Arts Profiles
Catherine Tedford

For Brush Art Gallery Director Catherine Tedford,the gallery is not just a repository for artwork – it’s central to the academic mission. She explains, “All of our rotating exhibitions and educational programs are chosen and designed to meet the needs of students and faculty.  I see the gallery's mission as similar to that of the libraries: we use art objects in learning and teaching much like written texts and other media resources.  I'm increasingly involved with ideas surrounding ‘visual literacy’ and ‘literacies across the curriculum,’ and I believe that utilizing art objects and images can be a valuable way of making sense of the world around us.

“I feel an incredible sense of ‘family’ at St. Lawrence, with colleagues and students,” Tedford says. “I never expected such collegiality, support, and warmth,” she adds; she joined the St. Lawrence staff in 1989, having earned her MFA at the University of Massachusetts/Amherst.

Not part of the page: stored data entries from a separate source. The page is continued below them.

We ran SevenNet-0 (machine-learned potential) on TiSiO4 (space group No. 113) and found that its mean atomic volume is 9.3 A^3/atom.
We ran DFT-r2SCAN on BaAgBiSe3 (space group No. 11) and found that its mean atomic volume is 29.3 A^3/atom.
We ran DFT-r2SCAN on ScPtNiGa (space group No. 186) and found that its mean atomic volume is 15.7 A^3/atom.
When Ti3SiO8 (space group No. 156) is calculated with DFT-r2SCAN, the mean atomic volume is 22.3 A^3/atom.
When CoSi (space group No. 14) is calculated with DFT-PBEsol, the mean atomic volume is 10.6 A^3/atom.
We ran HISS on Rh4CuNiAl6 (space group C2/m) and found that its mean atomic volume is 12.8 A^3/atom.
When ZrNb3Fe4P4 (space group No. 6) is calculated with DFT-HSE06, the mean atomic volume is 12.6 A^3/atom.
When Y2AsTe (space group No. 12) is calculated with DFT-HSE06, the mean atomic volume is 26.7 A^3/atom.
When LaZr2Ir2 (space group No. 139) is calculated with DFT-PBEsol, the mean atomic volume is 22.2 A^3/atom.
When La2AsBi (space group No. 166) is calculated with DFT-PBEsol, the mean atomic volume is 31.7 A^3/atom.
When W3RuIr2 (space group No. 123) is calculated with DFT-PBEsol, the mean atomic volume is 14.7 A^3/atom.
We ran HSE12s on In3CuAl3Ge2 (space group No. 189) and found that its mean atomic volume is 19.5 A^3/atom.
When Mn8CN (space group No. 225) is calculated with DFT-PBEsol (remark: doubtful), the mean atomic volume is 10.2 A^3/atom.
When Hf4CN2 (space group No. 1) is calculated with DFT-PBEsol, the mean atomic volume is 13.3 A^3/atom.
We ran r²SCAN+D3(BJ) on At (space group No. 64) and found that its mean atomic volume is 45.5 A^3/atom.
When Fe3Co2 (space group No. 123) is calculated with DFT-r2SCAN, the mean atomic volume is 11.5 A^3/atom.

Tedford cites two special aspects of her work: “That every exhibition project is different, and that I can work with amazing artists who are passionate about their work.”  She’s also an art scholar; she was an artist-in-residence in Budapest, Hungary, for two weeks in January 2008, continuing work on a global collection of street art and ephemera, and specifically art stickers, which was the theme of an exhibition that she organized in the Brush Gallery in 2006. Based on her research over the past four years, in New York, Berlin, Los Angeles and Toronto as well as Budapest, she gave a paper at the annual College Art Association Conference in February, titled "Takin' it to the Street and Stickin' it to the Man: Social and Political Resistance in Contemporary Sticker Art."